- _About this exercise_
A line below contains "hafnium(IV) fluoride in", and a later one contains "Ba₂O₆TaTi in Fm-3m". Repeat both, with every line between them, exactly.

- _Entries provided_
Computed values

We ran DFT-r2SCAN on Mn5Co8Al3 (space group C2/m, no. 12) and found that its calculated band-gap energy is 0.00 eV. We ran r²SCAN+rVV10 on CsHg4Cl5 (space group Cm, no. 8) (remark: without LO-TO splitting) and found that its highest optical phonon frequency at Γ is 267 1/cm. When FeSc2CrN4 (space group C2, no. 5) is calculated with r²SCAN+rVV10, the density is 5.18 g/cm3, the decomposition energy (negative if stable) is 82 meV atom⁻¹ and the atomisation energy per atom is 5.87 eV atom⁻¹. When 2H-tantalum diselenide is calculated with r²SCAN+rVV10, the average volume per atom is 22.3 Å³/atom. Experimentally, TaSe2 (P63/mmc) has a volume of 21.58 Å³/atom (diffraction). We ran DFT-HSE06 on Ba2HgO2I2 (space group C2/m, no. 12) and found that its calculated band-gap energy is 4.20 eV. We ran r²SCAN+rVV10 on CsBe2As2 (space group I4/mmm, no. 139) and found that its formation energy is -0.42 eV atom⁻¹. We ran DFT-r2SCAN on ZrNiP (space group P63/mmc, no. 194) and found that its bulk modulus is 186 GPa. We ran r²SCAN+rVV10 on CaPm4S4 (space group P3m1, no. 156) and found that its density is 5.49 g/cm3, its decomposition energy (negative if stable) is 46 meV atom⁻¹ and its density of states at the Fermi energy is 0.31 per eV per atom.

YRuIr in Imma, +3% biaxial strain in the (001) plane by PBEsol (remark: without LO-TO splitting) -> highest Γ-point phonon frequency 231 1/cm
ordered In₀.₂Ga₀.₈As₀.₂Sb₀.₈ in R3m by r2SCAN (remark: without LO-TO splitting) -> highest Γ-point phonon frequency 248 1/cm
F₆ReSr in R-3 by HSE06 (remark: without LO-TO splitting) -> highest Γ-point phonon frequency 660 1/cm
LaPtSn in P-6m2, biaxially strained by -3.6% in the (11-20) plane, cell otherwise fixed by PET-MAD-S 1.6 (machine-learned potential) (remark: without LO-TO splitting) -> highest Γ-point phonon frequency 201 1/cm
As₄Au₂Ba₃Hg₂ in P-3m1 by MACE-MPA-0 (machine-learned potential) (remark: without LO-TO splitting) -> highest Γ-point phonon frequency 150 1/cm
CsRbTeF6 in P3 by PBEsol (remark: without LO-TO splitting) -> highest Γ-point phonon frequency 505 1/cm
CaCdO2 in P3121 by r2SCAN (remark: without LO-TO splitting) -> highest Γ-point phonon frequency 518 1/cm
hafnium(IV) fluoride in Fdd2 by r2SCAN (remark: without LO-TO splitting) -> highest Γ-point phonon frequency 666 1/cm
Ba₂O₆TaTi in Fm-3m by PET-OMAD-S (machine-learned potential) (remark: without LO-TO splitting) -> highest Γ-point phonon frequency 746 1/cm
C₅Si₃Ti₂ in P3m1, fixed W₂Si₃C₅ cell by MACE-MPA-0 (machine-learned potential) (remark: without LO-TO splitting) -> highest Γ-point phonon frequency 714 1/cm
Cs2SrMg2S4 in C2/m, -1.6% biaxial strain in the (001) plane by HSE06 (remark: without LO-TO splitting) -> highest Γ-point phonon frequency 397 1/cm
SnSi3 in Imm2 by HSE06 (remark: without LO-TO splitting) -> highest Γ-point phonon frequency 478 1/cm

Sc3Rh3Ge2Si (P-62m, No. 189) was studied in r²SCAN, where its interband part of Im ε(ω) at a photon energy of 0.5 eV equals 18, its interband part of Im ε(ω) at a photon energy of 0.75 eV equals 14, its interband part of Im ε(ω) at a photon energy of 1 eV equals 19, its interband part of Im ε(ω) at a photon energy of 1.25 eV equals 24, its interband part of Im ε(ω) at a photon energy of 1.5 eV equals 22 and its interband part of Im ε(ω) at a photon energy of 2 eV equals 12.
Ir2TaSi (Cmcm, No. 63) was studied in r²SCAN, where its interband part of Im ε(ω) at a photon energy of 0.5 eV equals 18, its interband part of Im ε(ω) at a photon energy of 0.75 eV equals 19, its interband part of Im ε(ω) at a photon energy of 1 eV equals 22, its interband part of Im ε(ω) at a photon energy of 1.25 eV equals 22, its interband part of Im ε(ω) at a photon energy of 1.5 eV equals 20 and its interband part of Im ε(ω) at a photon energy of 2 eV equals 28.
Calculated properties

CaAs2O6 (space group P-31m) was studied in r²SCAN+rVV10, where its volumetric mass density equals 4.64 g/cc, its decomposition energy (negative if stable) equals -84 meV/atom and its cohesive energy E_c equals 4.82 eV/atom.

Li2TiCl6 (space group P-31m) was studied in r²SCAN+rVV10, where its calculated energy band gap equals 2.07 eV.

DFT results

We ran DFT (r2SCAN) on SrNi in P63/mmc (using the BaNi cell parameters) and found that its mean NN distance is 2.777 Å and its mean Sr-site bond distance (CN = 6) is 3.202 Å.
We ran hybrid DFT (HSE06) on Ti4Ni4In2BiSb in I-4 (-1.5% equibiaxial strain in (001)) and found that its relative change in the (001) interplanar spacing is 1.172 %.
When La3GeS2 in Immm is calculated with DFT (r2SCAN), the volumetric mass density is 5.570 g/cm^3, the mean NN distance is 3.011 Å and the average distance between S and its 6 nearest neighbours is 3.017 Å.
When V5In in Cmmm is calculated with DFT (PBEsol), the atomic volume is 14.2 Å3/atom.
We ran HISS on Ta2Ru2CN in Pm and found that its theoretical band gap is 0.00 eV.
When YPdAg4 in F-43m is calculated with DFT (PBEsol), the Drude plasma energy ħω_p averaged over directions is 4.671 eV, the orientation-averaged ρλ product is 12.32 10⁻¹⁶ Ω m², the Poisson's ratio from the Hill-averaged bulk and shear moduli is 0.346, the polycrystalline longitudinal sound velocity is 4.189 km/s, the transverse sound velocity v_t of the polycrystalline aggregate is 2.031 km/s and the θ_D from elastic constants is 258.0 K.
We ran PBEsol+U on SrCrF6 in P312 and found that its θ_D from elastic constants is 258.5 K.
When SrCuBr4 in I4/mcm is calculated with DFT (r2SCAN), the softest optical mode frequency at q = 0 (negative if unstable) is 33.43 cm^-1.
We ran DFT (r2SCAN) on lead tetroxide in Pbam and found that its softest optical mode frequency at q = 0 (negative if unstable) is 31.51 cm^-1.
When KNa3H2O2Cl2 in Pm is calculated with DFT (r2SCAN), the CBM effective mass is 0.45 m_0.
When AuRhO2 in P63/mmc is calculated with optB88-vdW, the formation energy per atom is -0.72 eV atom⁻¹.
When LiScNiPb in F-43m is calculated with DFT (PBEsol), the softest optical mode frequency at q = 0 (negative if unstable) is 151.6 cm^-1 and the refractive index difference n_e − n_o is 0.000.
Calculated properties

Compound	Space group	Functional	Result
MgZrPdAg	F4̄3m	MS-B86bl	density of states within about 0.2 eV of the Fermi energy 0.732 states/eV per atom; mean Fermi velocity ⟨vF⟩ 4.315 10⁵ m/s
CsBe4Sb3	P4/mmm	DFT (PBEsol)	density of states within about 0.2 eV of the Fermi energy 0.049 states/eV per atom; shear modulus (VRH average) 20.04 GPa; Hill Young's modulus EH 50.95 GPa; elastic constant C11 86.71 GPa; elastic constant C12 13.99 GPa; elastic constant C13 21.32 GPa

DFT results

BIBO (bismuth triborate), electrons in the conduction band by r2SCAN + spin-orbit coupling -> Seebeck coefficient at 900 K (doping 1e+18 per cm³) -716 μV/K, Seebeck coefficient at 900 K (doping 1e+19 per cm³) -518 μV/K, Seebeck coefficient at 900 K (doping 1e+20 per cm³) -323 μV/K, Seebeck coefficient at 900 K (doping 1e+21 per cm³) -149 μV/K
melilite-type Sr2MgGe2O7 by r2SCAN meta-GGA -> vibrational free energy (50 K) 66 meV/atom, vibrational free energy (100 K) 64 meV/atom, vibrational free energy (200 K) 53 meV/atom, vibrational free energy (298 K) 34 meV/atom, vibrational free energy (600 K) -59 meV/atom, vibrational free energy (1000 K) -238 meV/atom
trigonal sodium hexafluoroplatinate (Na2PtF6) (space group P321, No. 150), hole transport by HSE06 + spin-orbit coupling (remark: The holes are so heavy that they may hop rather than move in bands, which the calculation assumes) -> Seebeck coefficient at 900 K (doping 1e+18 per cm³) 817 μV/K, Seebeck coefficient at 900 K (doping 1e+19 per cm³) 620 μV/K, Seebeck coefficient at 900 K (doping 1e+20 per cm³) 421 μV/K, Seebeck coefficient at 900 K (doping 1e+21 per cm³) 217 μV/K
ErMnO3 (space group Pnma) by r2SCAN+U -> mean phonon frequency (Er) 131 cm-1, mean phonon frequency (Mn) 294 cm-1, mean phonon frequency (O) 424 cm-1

- _Answer space_
hafnium(IV) fluoride in Fdd2 by r2SCAN (remark: without LO-TO splitting) -> highest Γ-point phonon frequency 666 1/cm
Ba₂O₆TaTi in Fm-3m by PET-OMAD-S (machine-learned potential) (remark: without LO-TO splitting) -> highest Γ-point phonon frequency 746 1/cm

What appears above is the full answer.